Guernsey Press

US soprano pulls out of Italian opera amid blackface row

The singer was due to perform at Verona Arena in a production of La Traviata.

Published

Soprano Angel Blue has said she will not perform in an opera in Italy this month because blackface was used in the staging of a different work on the same stage earlier this year.

The US singer posted a note on her angeljoyblue Instagram page saying she will be bowing out of La Traviata at Verona Arena this month because the theatre recently mounted another Giuseppe Verdi opera, Aida, that featured performers in blackface.

She blasted such use of “archaic” theatrical practices as “offensive, humiliating, and outright racist”.

Angel Blue, however, was still listed on Saturday on the arena’s website as singing the role of Violetta in La Traviata on July 22 and 30.

The theatre said it was hoping that Blue, who is black, would accept an invitation to meet with Arena officials for “dialogue” over the issue.

The arena said it had “no reason nor intent whatsoever to offend and disturb anyone’s sensibility”.

For decades, US civil rights organisations have publicly condemned blackface – in which white performers blacken their faces – as dehumanising black people by introducing and reinforcing racial stereotypes.

This summer, the arena has mounted performances of Aida based on a 2002 staging of the opera classic by Italian director Franco Zeffirelli, who died in 2019. That staging uses blackface.

Referring to the arena’s decision to use blackface makeup in Aida, the singer wrote: “Let me be perfectly clear: the use of blackface under any circumstances, artistic or otherwise, is a deeply misguided practice based on archaic theatrical traditions which have no place in modern society. It is offensive, humiliating and outright racist.”

She wrote that she could not “in good conscience associate myself with an institution which continues this practice”.

The theatre’s statement said “Angel Blue knowingly committed herself to sing at the arena”, even though the “characteristics” of the 2002 Zeffirelli staging were “well known”.

However, the theatre stressed its hope that her protest would ultimately improve understanding between cultures as well as educate Italian audiences.

“Every country has different roots, and their cultural and social structures developed along different historical and cultural paths,” said the statement by the Arena of Verona Foundation.

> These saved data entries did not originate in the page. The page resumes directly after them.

Task: estimate the HSE12 result for the (0 1 0) surface of tin bismuth selenide Sn5BiSe6 in C2/m (6.2 Å film) (remark: doubtful).
Answer: work function Φ 4.06 eV

Task: estimate the hybrid DFT (HSE06) result for a neutral vacancy on the O sublattice in potassium silver oxide KAgO2 in Pmmm (32-atom cell).
Answer: computed largest eigenvalue gap in the neighborhood of the Fermi level 1.342 eV and computed occupied-unoccupied gap 1.342 eV

Q: What does DFT-PBEsol give for substitutional Na on the Ca site in calcium ruthenium oxide CaRuO3 in P6_322 (1 in 6)?
A: The ΔE_sub is 3.23 eV.

Task: estimate the AM05 result for a neutral Mn vacancy in MnTi2O4 in I41/amd (28-atom cell).
Answer: density of states within about 0.4 eV of the Fermi energy 0.500 states/eV per atom, spin polarization near the Fermi level -21.44 %, total spin magnetic moment of the cell 12.82 Bohr magnetons and maximum local spin moment 4.200 Bohr magnetons

Task: estimate the DFT-PBEsol result for the molybdenum gallium boride Mo3GaB3 in Imm2.
Answer: computed E_g 0.00 eV

Q: What does DFT (r2SCAN) give for Cu2SiSe3 in Cm?
A: The computed E_g is 0.00 eV.

Task: estimate the r²SCAN+D3(BJ)-ATM result for an isolated sheet of Hf4SSe6Te in Cm (2 layers).
Answer: electron affinity (EA) 4.93 eV

Task: estimate the hybrid DFT (HSE06) result for the (1 1 0) surface of zirconium gallium nitride Zr3GaN in Cmcm (9.7 Å film).
Answer: density of states within about 0.2 eV of the Fermi energy 0.565 states/eV per atom

Task: estimate the optB86b-vdW result for a neutral Mg vacancy (site 1 of 2) in Mg4ZrNb3N8 in R-3m (32-atom cell, from the pure elements) (remark: doubtful: it includes the strain energy of another functional's geometry).
Answer: energy of formation 3.22 eV

Task: estimate the PBEsol+DMFT result for a neutral vacancy on the Fe sublattice (site 1 of 6) in iron zinc germanide Fe14ZnGe in Cmmm (32-atom cell).
Answer: maximum dynamically screened moment of a d shell in the paramagnetic state 2.183 Bohr magnetons and max. instantaneous d moment 2.543 Bohr magnetons

Q: What does vdW-DF2 give for a neutral interstitial O atom in intermetallic Nb3Cu in P4/nmm (32-atom cell)?
A: The density of states within about 0.4 eV of the Fermi energy is 0.786 states/eV per atom.

Q: What does mTASK give for the cadmium mercury zinc selenide CdHgZn2Se4 in Pm (remark: doubtful)?
A: The m_h* (harmonic average over directions) is 0.336 m_0.

Q: What does DFT-PBEsol give for neutral Au on the Si site in vanadium gold silicide V6AuSi in Pm-3 (32-atom cell, from the pure elements)?
A: The energy of formation is 0.96 eV.

Task: estimate the rev-vdW-DF2 result for a neutral vacancy on the Si sublattice (site 1 of 2) in TiMo2Si2C5 in R3m (40-atom cell, from the pure elements) (remark: doubtful: it includes the strain energy of another functional's geometry).
Answer: energy of formation 5.73 eV

Q: What does r²SCAN+rVV10 give for a (11-20)-oriented intermetallic HfPdNiAl surface in P-3m1 (10.4 Å film)?
A: The E_surf is 2.29 J/m2.

Q: What does DFT (r2SCAN) give for the (0 1 0) surface of barium vanadium oxide BaV2O6 in P2_1/c (10.6 Å film)?
A: The E_surf is 0.63 J/m2.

DFT results

| crystal | case | method | remark | energy relative to the bulk rutile (P42/mnm) phase [meV per cation] |
|---|---|---|---|---|
| freestanding rutile-type TiO<sub>2</sub> (P42/mnm) nanosheet with (001) faces and a thickness of 16 cation layers | unpassivated | one-shot HSE06 on r2SCAN+rVV10 orbitals and geometries | not checked against measurements; these methods wrongly put other TiO2 phases below rutile | 221.1 |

{"formula": "La4CuGe8", "sg": "Pmm2", "xc": "DFT-r2SCAN", "La 5d electron count per atom (filled states)": 2.2, "centroid of the occupied La 5d PDOS (E_F = 0) [eV]": -2.26, "La 4f electron count per atom (filled states)": 0.2, "centroid of the occupied La 4f PDOS (E_F = 0) [eV]": -1.53, "Cu 3d electron count per atom (filled states)": 9.6, "centroid of the occupied Cu 3d PDOS (E_F = 0) [eV]": -3.66}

DFT results

Compound & Symmetry & System & expt. & Method & Remark & Result \\
\hline
HfTiN2 & P4/nmm & (100) surface, 6.3 Å film & - & PBE & - & computed band gap 0.0 eV \\
HfZrO₄ (hafnium zirconate) & I4₁/a & (110) face, t_film = 7.1 Å & - & RPBE & - & ionization energy 5.6 eV \\
GaAlAsP & I2₁2₁2₁ & - & - & HSE06 & - & computed widest gap near the Fermi level 2.111 eV; computed gap between filled and empty levels 2.111 eV \\
tungsten molybdenum selenide (WMoSe₄) & Pmma & sheet, thickness 1 layer & - & LDA & - & electron affinity 3.9 eV \\
Hf6ZrTiN8 & Cm & - & - & optB88-vdW & - & density of states within about 0.4 eV of the Fermi level 0.280 states/eV per atom \\
TiN (titanium(III) nitride) & - & (110) face, t_film = 9.0 Å & - & PBE & - & mean distance to the nearest neighbour 2.048 Å; distance between the film's outermost nuclei 7.438 Å; shortest distance between two atoms 1.991 Å \\
Sc₃BiO₄Se₂ & Amm2 & - & - & PBEsol & - & formation energy -2.4 eV/atom \\
titanium tantalum carbide (TiTaC₂) & P4/mmm & (110) face, t_film = 6.6 Å & - & r2SCAN & - & density of states within about 0.2 eV of the Fermi level 0.265 states/eV per atom \\
Al₆GaBAs₈ & P3m1 & - & - & PBE & doubtful: the gap is so narrow that the bands may be crossed or inverted & computed band gap 0.1 eV \\
TiWMoC2 & R3m & neutral H interstitial, 35-atom cell & - & SCAN & - & density of states within about 0.4 eV of the Fermi level 0.545 states/eV per atom \\
niobium tungsten selenide (NbWSe₄) & P3̄m1 & Mo_W defect, 1/6 substitution & - & GFN1-xTB (tight binding) & - & density of states within about 0.4 eV of the Fermi level 0.542 states/eV per atom \\
NaCaHSiO₄ & P2₁ & Mg_Na defect, 1/4 substitution & - & PBEsol & - & lattice constant a 5.445 Å; lattice constant b 6.993 Å; lattice constant c 5.461 Å; mean distance from the doped site to its 6 nearest neighbours 2.301 Å; change in volume per atom 0.534 % \\
aluminum indium gallium oxide (AlInGa₂O₆) & R3 & - & - & PBE & - & hole mass (harmonic mean over directions) 1.669 m_e; shear modulus (Hill average) 85.84 GPa; Young's modulus (Hill average) 222.9 GPa; elastic constant C11 341.4 GPa; elastic constant C12 149.0 GPa; elastic constant C13 100.4 GPa \\
Ba₃Pd₆P₃SbAs₂ & Cm & - & - & LAK & doubtful: it includes the strain energy of another functional's geometry & formation energy -0.7 eV/atom \\
LiBaBi intermetallic & P6̄2m & (101̄0) face, t_film = 21.8 Å & - & PBE & - & mean distance to the nearest neighbour 3.270 Å; distance between the film's outermost nuclei 20.66 Å; shortest distance between two atoms 3.094 Å \\
4H-germanium & - & Va_Ge× defect (site 1 of 2), 32-atom cell, chemical potentials of the pure elements & - & PET-OMat-S (machine-learned potential) & - & formation energy 2.4 eV \\
orthorhombic tridymite (silicon(IV) oxide) & C222₁ & (110) face, t_film = 13.1 Å & bulk SiO2 (α-quartz, P3121): band gap = 8.9 eV & PBEsol & - & computed band gap 1.5 eV \\
Mo₄SeS₃Te₄ & - & Ta_Mo defect (next to 2 S, 1 Se and 3 Te) in a sheet, 1/16 substitution & - & PET-OMat-S (machine-learned potential) & - & substitution energy -0.5 eV \\
copper hafnium antimonide (CuHf₂Sb₃) & P4̄m2 & - & a = 3.922, c = 8.595 Å (diffraction) & PBE & - & lattice constant a 3.919 Å; lattice constant c 8.575 Å \\
Ag₅Cl₃IBr & Imm2 & - & - & PBE & doubtful: it includes the strain energy of another functional's geometry & energy of mixing from Ag5Cl3I2 and Ag5Cl3Br2 in the Immm structure 1.256 meV/atom \\
hafnium molybdenum nitride (HfMoN₂) & P6̄m2 & (112̄0) face, t_film = 4.4 Å & - & PBE & doubtful: the gap is so narrow that the bands may be crossed or inverted & computed smallest direct gap 0.257 eV \\
SnGeSi & P3m1 & Al_Ge defect (next to 3 Ge and 1 Si), 1/12 substitution & - & PBE & doubtful & net spin moment of the cell 0.213 μB; largest spin moment on one atom 0.007 μB \\
VSiC₂ & R3m & - & - & PBEsol & - & lowest optical phonon at the zone centre (negative if imaginary) 167.2 cm⁻¹ \\
tantalum tin selenide (TaSnSe₄) & P2/m & sheet, 2 ML & - & optB88-vdW & - & work function 5.6 eV \\
GaNb4Se8 & F-43m & - & - & LDA & doubtful: it includes the strain energy of another functional's geometry & formation energy -0.9 eV/atom \\
wurtzite carborundum & - & C_Si× defect, supercell of 36 atoms & undoped SiC (2H, P63mc): band gap = 3.2 eV & HSEsol & - & computed widest gap near the Fermi level 3.081 eV; computed gap between filled and empty levels 3.081 eV \\
Pd₁₂Zr₂GeSi₃ & P6̄ & - & - & PBE & - & formation energy -0.6 eV/atom \\
tantalum hafnium silicide (Ta₂HfSi₆) & C222 & - & - & PBEsol & - & lattice constant a 4.820 Å; lattice constant b 8.297 Å; lattice constant c 6.638 Å; density 8.868 g/cm³; mean distance to the nearest neighbour 2.587 Å; shortest distance between two atoms 2.560 Å \\
TiMoFe₂ intermetallic & P4/mmm & (110) face, t_film = 4.2 Å & - & PBE & - & work function 4.4 eV \\
tungsten molybdenum oxide (WMoO₆) & Pmm2 & - & - & PET-MAD-S 1.6 (machine-learned potential) & - & volume 14 Å³/atom \\
MoRu₃ intermetallic & P6₃/mmc & vanadium replacing Mo, 25% V-doped & - & PBEsol & - & density of states within about 0.4 eV of the Fermi level 1.012 states/eV per atom \\
Ge₃Si₃N₈ & P6̄ & In_Si defect, 1/6 substitution & - & HSE06+D3(BJ) & - & computed widest gap near the Fermi level 3.518 eV; computed gap between filled and empty levels 0.000 eV; largest spin moment on one atom 0.198 μB \\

{"compound": "Ba4Li3AgP4", "space_group": "Imm2", "method": "HSE06", "E_form [eV per atom]": -1.0}
{"compound": "BaSb2Al2O7", "space_group": "R32, #155", "system": "-2.4% uniaxial strain parallel to [11-20]", "method": "GGA-PBEsol", "remark": "without LO-TO splitting", "ω_max(Γ) [cm-1]": 967}
{"compound": "Zn2Ag4Si2Se3S5", "space_group": "P1, #1", "method": "rev-vdW-DF2", "remark": "doubtful: it includes the strain energy of another functional's geometry", "E_form [eV per atom]": -0.5}
{"compound": "SbAsOS2", "space_group": "Cmc21, #36", "method": "BEEF-vdW", "remark": "doubtful: it relaxed to a cell whose proportions differ from the given one's by over 8%", "electron effective mass m* [mₑ]": 0.37}
{"compound": "CuHfN2", "space_group": "P3m1", "method": "GGA-PBEsol", "E_form [eV per atom]": -0.7}
{"compound": "AlAgTe2", "space_group": "R-3m, #166", "method": "GGA-PBEsol", "remark": "without LO-TO splitting", "ω_max(Γ) [cm-1]": 269}
{"compound": "PdBa2O4", "space_group": "Cmmm, #65", "method": "SevenNet-l3i5 (machine-learned potential)", "E_form [eV per atom]": -1.6}
{"compound": "Pt3TiZr2GeSi2", "space_group": "Imm2, #44", "method": "GGA-PBEsol", "volume per atom [A^3/atom]": 18}
{"compound": "Ga2ZnBaGe", "space_group": "I-4m2, #119", "method": "r2SCAN+rVV10", "mean density of states in a window of roughly ±0.2 eV centred on E_F [states/eV per atom]": 0.305, "isotropically averaged Drude plasma energy [eV]": 4.053, "in-plane Drude plasma frequency [eV]": 4.555, "Drude plasma frequency for light polarized along c [eV]": 2.787, "product of resistivity and electron mean free path, averaged over directions [10⁻¹⁶ Ω m²]": 20.95, "ρ_0λ within the basal plane [10⁻¹⁶ Ω m²]": 16.98}
{"compound": "Al2Co", "space_group": "Fm-3m, #225", "system": "with the lattice vectors of PtAl2", "method": "vdW-DF-C09", "remark": "without LO-TO splitting", "ω_max(Γ) [cm-1]": 249}
{"compound": "Zn2PdTi", "space_group": "F-43m, #216", "method": "HSE12", "mean density of states in a window of roughly ±0.2 eV centred on E_F [states/eV per atom]": 0.316, "average band velocity magnitude at E_F [10⁵ m/s]": 4.645}
{"compound": "L12 FeNi3", "space_group": "Pm-3m, #221", "method": "PET-OMat-S (machine-learned potential)", "remark": "without LO-TO splitting", "ω_max(Γ) [cm-1]": 278}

“Common convictions have often been reached only after years of dialogue and mutual understanding.”

The arena statement stressed dialogue, “in effort to understand others’ point of view, in respect of consciously assumed artistic obligations”.

“Contraposition, judgments, labelling, lack of dialogue, only feed the culture of contrasts, which we totally reject,” said the statement, appealing for cooperation “to avoid divisions”.